## Extract to read
--- START ---

# Samplers

The choice of sampler determines specific algorithms that are used to sample, update, and disable clocks. Helpers also exist that are useful for logging, utilizing common random numbers, and hierarchical sampling.

## Sampler Supertype

`CompetingClocks.SSA`

— Type`SSA{KeyType,TimeType}`

This abstract type represents a stochastic simulation algorithm (SSA). It is parametrized by the clock ID, or key, and the type used for the time, which is typically a Float64. The type of the key can be anything you would use as a dictionary key. This excludes mutable values but includes a wide range of identifiers useful for simulation. For instance, it could be a `String`

, but it could be a `Tuple{Int64,Int64,Int64}`

, so that it indexes into a complicated simulation state.

## Sampler Types

`CompetingClocks.FirstReaction`

— Type`FirstReaction{KeyType,TimeType}()`

This is the classic first reaction method for general distributions. Every time you sample, this goes to each distribution and asks when it would fire. Then it takes the soonest and throws out the rest of the sampled times until the next sample. It can also be very fast when there are only a few clocks to sample.

One interesting property of this sampler is that you can call `next()`

multiple times in order to get a distribution of next firing clocks and their times to fire.

`CompetingClocks.FirstToFire`

— Type`FirstToFire{KeyType,TimeType}()`

This sampler is often the fastest for non-exponential distributions. When a clock is first enabled, this sampler asks the clock when it would fire and saves that time in a sorted heap of future times. Then it works through the heap, one by one. When a clock is disabled, its future firing time is removed from the list. There is no memory of previous firing times.

`CompetingClocks.DirectCall`

— Type`DirectCall{KeyType,TimeType,TreeType}()`

DirectCall is responsible for sampling among Exponential distributions. It samples using the Direct method. In this case, there is no optimization to that Direct method, so we call it DirectCall because it recalculates everything every time you call it.

The algorithm for the Direct Method relies heavily on what data structure it uses to maintain a list of hazard rates, such that it can know the sum of those hazards and index into them using a random value. This struct has a default constructor that chooses a data structure for you, but there are several options.

--- END ---

## Using the information
1. List the samplers that the text on samplers describes under the heading "Sampler Types", giving each name with its "CompetingClocks." prefix.
2. Does the text on samplers agree with each of these statements? Answer yes or no for each and quote the words that decide it: (a) A mutable value can serve as the key of an SSA. (b) FirstReaction can be very fast when only a few clocks are to be sampled. (c) FirstToFire remembers previous firing times.

## Available data
--- START ---

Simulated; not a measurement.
{"formula": "LaY4S6", "space_group": "Cmcm", "property": "plasma frequency and Fermi velocity", "method": {"name": "r²SCAN", "program": "The DFT code and BoltzTraP2 26.3.1", "known_error": "In our tests on 28 metals, its plasma frequencies missed the measured ones by 13% in the median and were mostly too high, most of all in the magnets Fe and FeSn, at 1.7 and 2.6 times the measured."}, "notes": ["BoltzTraP2 interpolated the bands from 226 irreducible k-points. The sums over the Fermi surface are at 300 K, without spin–orbit coupling. The plasma frequency is Drude's, unscreened. All electrons are taken to have one mean free path λ, which isn't calculated. Correlations that make electrons heavier are left out."], "structure": {"cell": {"a": 3.914, "b": 12.897, "c": 19.899}, "sites": [["La", "4c", 0, 0.1563, 0.25], ["Y", "8f", 0, 0.0927, 0.6261], ["Y", "8f", 0, 0.3604, 0.5401], ["S", "4a", 0, 0, 0], ["S", "4c", 0, 0.8187, 0.25], ["S", "8f", 0, 0.2684, 0.0885], ["S", "8f", 0, 0.4544, 0.664]], "relaxed_in": "r²SCAN", "starting_structure": "a calculated one from the Alexandria database"}, "values": {"plasma_frequency_eV": 3.27, "rms_fermi_velocity_1e5_m_per_s": 5.46, "resistivity_times_mean_free_path_1e-16_ohm_m2": 26.5, "lowest_plasma_frequency_eV": 1.31, "highest_plasma_frequency_eV": 3.98, "resistivity_times_mean_free_path_along_best_axis_1e-16_ohm_m2": 18.4, "resistivity_times_mean_free_path_along_worst_axis_1e-16_ohm_m2": 129}, "ground_state": {"method": "r²SCAN", "program": "dft", "energy_above_hull_meV_per_atom": 14, "magnetic_order": "none"}, "notes_on_the_results": {"notes": ["The plasma frequency is 3.98 eV along b, 3.81 along a and 1.31 along c, with a root mean square of 3.27. On their own k-mesh, these sums have 0.31 states per eV and atom at the Fermi level.", "The resistivity times λ is 18.4 × 10⁻¹⁶ Ω m² along b, 19.6 along a and 129 along c, with a harmonic mean of 26.5."]}, "run_times": {"this_property": ["r²SCAN single point with band energies, 5 runs (22 atoms, 80 k-points): from 15 s (bands at 44 k-points) to 50 s (bands at 320 k-points) on 16 vCPUs (AMD EPYC), summing to 3.0 min.", "BoltzTraP2, band interpolation and Boltzmann transport, 3 runs (22 atoms, 8 bands): from 3 s (44 irreducible k-points) to 3 s (226 irreducible k-points) on 4 vCPUs (Intel Xeon), summing to 9 s.", "Together these used 49 vCPU-minutes."]}}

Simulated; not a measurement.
{"formula": "Sc2TaC3", "space_group": "C2/m", "property": "plasma frequency and Fermi velocity", "method": {"name": "r²SCAN", "program": "The DFT code and BoltzTraP2 26.3.1", "known_error": "In our tests on 28 metals, its plasma frequencies missed the measured ones by 13% in the median and were mostly too high, most of all in the magnets Fe and FeSn, at 1.7 and 2.6 times the measured."}, "notes": ["BoltzTraP2 interpolated the bands from 1106 irreducible k-points. The sums over the Fermi surface are at 300 K, without spin–orbit coupling. The plasma frequency is Drude's, unscreened. All electrons are taken to have one mean free path λ, which isn't calculated. Correlations that make electrons heavier are left out."], "values": {"plasma_frequency_eV": 4.75, "rms_fermi_velocity_1e5_m_per_s": 5.1, "resistivity_times_mean_free_path_1e-16_ohm_m2": 11.8, "lowest_plasma_frequency_eV": 4.45, "highest_plasma_frequency_eV": 4.97, "resistivity_times_mean_free_path_along_best_axis_1e-16_ohm_m2": 10.6, "resistivity_times_mean_free_path_along_worst_axis_1e-16_ohm_m2": 13.3}, "structure": {"cell": {"a": 5.599, "b": 9.697, "c": 5.627, "beta": 109.47}, "sites": [["Sc", "2a", 0, 0, 0], ["Sc", "2d", 0, 0.5, 0.5], ["Sc", "4g", 0, 0.3344, 0], ["Ta", "4h", 0, 0.1675, 0.5], ["C", "4i", 0.2341, 0, 0.7382], ["C", "8j", 0.2485, 0.1727, 0.2642]], "relaxed_in": "r²SCAN", "starting_structure": "a calculated one from the Alexandria database"}, "ground_state": {"method": "r²SCAN", "program": "dft", "energy_above_hull_meV_per_atom": 69, "magnetic_order": "none"}, "notes_on_the_results": {"notes": ["The plasma frequency is 4.97 eV at 17° from c, 4.81 at 17° from the normal to the bc plane and 4.45 along b, with a root mean square of 4.75. On their own k-mesh, these sums have 0.40 states per eV and atom at the Fermi level.", "The resistivity times λ is 10.6 × 10⁻¹⁶ Ω m² at 10° from c, 11.7 at 10° from the normal to the bc plane and 13.3 along b, with a harmonic mean of 11.8."]}, "run_times": {"this_property": ["r²SCAN single point with band energies, 5 runs (12 atoms, 288 k-points): from 10 s (bands at 424 k-points) to 20 s (bands at 1,106 k-points) on 16 vCPUs, summing to 73 s.", "BoltzTraP2, band interpolation and Boltzmann transport, 3 runs (12 atoms, 6 bands): from 6 s (159 irreducible k-points) to 10 s (1,106 irreducible k-points) on 4 vCPUs (Intel Xeon), summing to 22 s.", "Together these used 21 vCPU-minutes."]}}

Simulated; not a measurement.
{"formula": "ScAl3", "space_group": "Pm-3m", "property": "relaxed structure and ground state", "method": {"name": "LAK", "program": "VASP 6.6.1", "in_general": "The crystal is relaxed with density functional theory in VASP, a plane-wave PAW code, using LAK, a meta-GGA functional, with spin. DFT starts from a learned potential's guess (PET-MAD or PET-OMat) where that lies near the starting structure, and from the starting structure too where the guess goes far. A few collinear magnetic orders are tried wherever a moment survives, and the relaxation keeps the starting symmetry unless such an order lowers it. All this is at 0 K, for perfectly ordered crystals, without zero-point energy, spin–orbit coupling, a Hubbard U or long-range dispersion forces. VASP gives the energies, forces and stresses, and our own optimiser moves the atoms and the cell, with the stress corrected for the finite cutoff."}, "structure": {"cell": {"a": 4.097}, "sites": [["Sc", "1a", 0, 0, 0], ["Al", "3c", 0, 0.5, 0.5]], "relaxed_in": "LAK", "starting_structure": "a calculated one from the Materials Project", "before_relaxation": {"space_group": "Pm-3m", "cell": {"a": 4.088}, "sites": [["Sc", "1a", 0, 0, 0], ["Al", "3c", 0, 0.5, 0.5]]}}, "values": {"volume_Å3_per_atom": 17.19, "density_g_per_cm3": 3.04, "formation_energy_eV_per_atom": -0.466, "band_gap_eV": 0.0, "magnetic_order": "none"}, "notes_on_the_results": {"notes": ["Relaxed ScAl₃: space group Pm-3m, 4 atoms in the primitive cell, 17.19 Å³ per atom, 3.04 g/cm³", "Neighbours: Sc has 12 Al at 2.90 Å [cuboctahedron]. Al has 4 Sc at 2.90 Å and 8 Al at 2.90 Å [cuboctahedron].", "Formation energy: −0.466 eV per atom, from hcp Sc (space group P6_3/mmc, ferromagnetic in LAK, unlike the real metal) and fcc Al (space group Fm-3m).", "Magnetism: no moments survive from a start with parallel spins.", "Band gap (LAK): none, so it is a metal. The density of states at the Fermi level, averaged over about 0.1 eV, is 0.30 per eV per atom."]}, "run_times": {"this_calculation": ["VASP, LAK single point (4 atoms, 5×5×5 k-mesh, spin-polarised, light settings): 27 s on 4 vCPUs (Intel Xeon).", "The learned potential PET-OMat, finite-difference Hessian to precondition DFT's relaxation, 2 runs (4 atoms): 11 to 14 s each on 4 vCPUs (AMD EPYC).", "VASP, LAK relaxation, 2 runs (4 atoms, 3 steps): 70 s (250 k-points) and 2.9 min (1,458 k-points) on 4 vCPUs (Intel Xeon).", "VASP, LAK single point with band energies (4 atoms, 686 k-points, bands at 78 k-points): 87 s on 4 vCPUs (Intel Xeon).", "Together these used 25 vCPU-minutes."]}}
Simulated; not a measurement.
{"formula": "BaMn(SeO4)2", "space_group": "R-3", "property": "band gap", "method": {"name": "HSE06, without phonons or spin–orbit coupling", "program": "dft", "known_error": "In our tests on eight chalcogenides of divalent manganese, HSE06 missed the measured gap by 0.3 eV on average, and was about 1 eV too narrow in the one oxide."}, "notes": ["The least direct gap is taken within one spin.", "Excitations within a partly filled d shell can absorb light far below this gap.", "Coordinates of k are in the reciprocal axes of the conventional cell.", "The remaining notes are on the crystal's structure and ground state.", "r²SCAN+U can choose the wrong magnetic order, or give one to a crystal that really has none."], "caution": "The crystal's structure or ground state is in some doubt; see the notes after the results.", "structure": {"cell": {"a": 5.106, "c": 22.674}, "sites": [["Ba", "3a", 0, 0, 0], ["Mn", "3b", 0, 0, 0.5], ["Se", "6c", 0, 0, 0.2447], ["O", "6c", 0, 0, 0.3176], ["O", "18f", 0.0025, 0.3107, 0.2239]], "relaxed_in": "r²SCAN+U (U = 1.7 eV on Mn)", "starting_structure": "a calculated one from the Alexandria database"}, "values": {"band_gap_eV": 3.98, "gap_type": "indirect", "valence_top_at": "zone-boundary point k = (0.5, 0, 0.5)", "conduction_bottom_at": "Γ", "least_direct_gap_eV": 4.17, "least_direct_gap_at": "Γ", "sizes_of_the_largest_moments_within_atomic_spheres_μB": {"Mn": 4.31}}, "ground_state": {"method": "r²SCAN+U", "program": "dft", "energy_above_hull_meV_per_atom": 52, "band_gap_eV": 2.87, "magnetic_order": "ferromagnetic", "kind_of_order_is_decided_in_this_method": false}, "notes_on_the_results": {"notes": ["Both edges belong to the majority spin.", "The remaining notes are on the crystal's structure and ground state.", "The magnetic order is undecided, since the lowest states are too close to rank with confidence.", "The gap depends on the order: in r²SCAN+U and on the same k-points, another state, with opposed spins and no net moment, has a gap that is 0.12 eV wider."]}, "run_times": {"this_property": ["HSE06 single point with band energies (12 atoms, 49 k-points, bands at 4 k-points, spin-polarised): 29 s on 16 vCPUs (AMD EPYC)."]}}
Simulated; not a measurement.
{"formula": "KHgCrF6", "space_group": "P-31c", "property": "electric field gradients and quadrupole couplings", "method": {"name": "r²SCAN+U (U = 1 eV on Cr)", "program": "dft", "known_error": "In our tests on 74 crystals, none a known magnet or with a U, 83 quadrupole couplings lay typically 10% from the measured ones, but small ones can be far off, and in four salts with nearly degenerate d orbitals Fe's Mössbauer splittings were mostly 1.6 to 3 times too large."}, "notes": ["The gradients are for atoms at rest. Vzz is the tensor's principal value of largest size. A coupling is the size of eQVzz/h, for the isotope's tabulated quadrupole moment Q (Stone, IAEA, INDC(NDS)-0833, 2021). The gradients are calculated with harder PAW data than usual, which can change the gradients at elements other than Hg by about a tenth.", "Spin–orbit coupling is left out, which can move the gradients at and beside Hg. In our tests it moved some heavy elements' by next to nothing, and Bi's in Bi₂Se₃ by over half.", "The gradients are those of the magnetic state, whose order, uneven filling of the orbitals or slight distortion can give a site a gradient or an asymmetry that the structure's symmetry forbids. Where it makes a site's atoms differ, the largest is given. An NQR line leaves out the hyperfine field of that order, which would split it.", "The remaining notes are on the crystal's structure and ground state.", "In our tests on five chlorides and bromides, the gap in r²SCAN with a U was up to 1.5 eV too narrow. We have tested no fluoride, whose gap may be several eV too narrow.", "r²SCAN+U can choose the wrong magnetic order, or give one to a crystal that really has none."], "caution": "Some of these results are doubtful; see the notes after them.", "structure": {"cell": {"a": 5.745, "c": 10.56}, "sites": [["K", "2b", 0, 0, 0], ["Hg", "2c", "1/3", "2/3", 0.25], ["Cr", "2d", "2/3", "1/3", 0.25], ["F", "12i", 0.0514, 0.396, 0.6485]], "relaxed_in": "r²SCAN+U (U = 1 eV on Cr)", "starting_structure": "a calculated one from the Alexandria database"}, "values": {"sites": {"K": {"Vzz_1e21_V_per_m2": -0.198, "asymmetry": 0.01, "isotope": "39K", "quadrupole_coupling_size_MHz": 0.289, "highest_NQR_line_MHz": 0.145}, "Cr": {"Vzz_1e21_V_per_m2": 0.26, "asymmetry": 0.03, "isotope": "53Cr", "quadrupole_coupling_size_MHz": 0.947, "highest_NQR_line_MHz": 0.474}, "F": {"Vzz_1e21_V_per_m2": -7.37, "asymmetry": 0.9}}}, "ground_state": {"method": "r²SCAN+U", "program": "dft", "energy_above_hull_meV_per_atom": 22, "magnetic_order": "antiferromagnetic"}, "notes_on_the_results": {"notes": ["Where the asymmetry is near 1, Vzz's sign and axis say little."]}, "run_times": {"this_property": ["r²SCAN+U single point with electric field gradients (36 atoms, 96 k-points, spin-polarised, 800 eV cutoff): 6.4 min on 16 vCPUs (AMD EPYC)."]}}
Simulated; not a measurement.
{"formula": "NiCo5Te8", "space_group": "F-43m", "property": "magnetic ground state among collinear orders", "method": {"name": "r²SCAN", "program": "dft", "known_error": "On metals of V to Ni other than oxides and halides in our tests, it told rightly whether a magnet has a net moment or is an antiferromagnet in 82 of 96, made strong magnets' net moments 14% too large on average, and gave moments to 13 of 22 that have no magnetic order. Its competing phases and elements may have used any of our builds. Put on one zero, their energies agreed within 0.13 meV per atom in nine of ten, but about one magnetic run in fifty ended in another state."}, "notes": ["The moments are spins alone, and a site's is that within a sphere whose radius is about 0.4 of its atom's shortest bond.", "A label such as Co1 counts that element's sites, in the structure's order.", "The values with spin–orbit coupling rest on a further run, with no atom moved and the spins started along c. All the others leave it out.", "The polarisation is averaged over about 0.1 eV.", "Moments that are too large can reverse the polarisation's sign, as they do in iron.", "In our tests r²SCAN made most magnetic metals' net moments too large, a few by over half. A weak moment can be several times too large, and even a large one may not be real.", "r²SCAN puts the magnetic metals Cr, Fe and Co too low in energy beside many of their compounds, so this crystal's energy above the hull may be too high."], "caution": "Some of these results are doubtful; see the notes after them.", "structure": {"cell": {"a": 10.603}, "sites": [["Ni", "4a", 0, 0, 0], ["Co", "4c", 0.25, 0.25, 0.25], ["Co", "16e", 0.6256, 0.6256, 0.6256], ["Te", "16e", 0.385, 0.385, 0.385], ["Te", "16e", 0.8658, 0.8658, 0.8658]], "relaxed_in": "r²SCAN", "starting_structure": "a guess, made by putting other elements into another crystal's structure, and relaxing or resizing it with learned potentials"}, "values": {"magnetic_order": "ferromagnetic", "kind_of_order_is_decided_in_this_method": true, "net_moment_μB_per_formula_unit": 1.24, "magnetisation_T": 0.048, "site_moments_μB": {"Ni": -0.15, "Co1": 1.6}, "spin_polarisation_at_fermi_level_percent": 1, "with_spin_orbit": {"sizes_of_spin_moments_μB": {"Co": {"from": 0.0, "to": 1.62}}, "net_spin_moment_μB_per_formula_unit": 1.35}, "without_it_on_the_same_k_points": {"sizes_of_spin_moments_μB": {"Co": {"from": 0.01, "to": 1.58}}, "net_spin_moment_μB_per_formula_unit": 1.19}, "list_of_orders": [{"order": "parallel spins", "energy_meV_per_magnetic_atom": 0}, {"order": "spins opposed in 2/3 of the Co1–Co1 pairs at 7.50 Å", "energy_meV_per_magnetic_atom": 38}, {"order": "spins opposed in 1/4 of the Co1–Co1 pairs at 7.50 Å", "energy_meV_per_magnetic_atom": 39}, {"order": "spins opposed in half of the Co1–Co1 pairs at 7.50 Å", "energy_meV_per_magnetic_atom": 48}]}, "ground_state": {"method": "r²SCAN", "program": "dft", "energy_above_hull_meV_per_atom": 34}, "notes_on_the_results": {"notes": ["By their coarse meshes of k-points, the list's energies can be several meV off.", "This is the lowest state found from 14 collinear starts. The list's distances and energies, per magnetic atom, are from rougher runs with fewer k-points, on the structure relaxed from parallel spins. With the two compared states relaxed and with the full k-points, the best other state (spins opposed in half of the pairs at 7.50 Å) lies 27 meV per magnetic atom higher. The list leaves out the state without moments, which lies at +298. The atoms that count as magnetic here are 1/5 of the Co."]}}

--- END ---

## Solutions in order
1.
- CompetingClocks.FirstReaction
- CompetingClocks.FirstToFire
- CompetingClocks.DirectCall

2.
(a) No: "This excludes mutable values"
(b) Yes: "It can also be very fast when there are only a few clocks to sample."
(c) No: "There is no memory of previous firing times."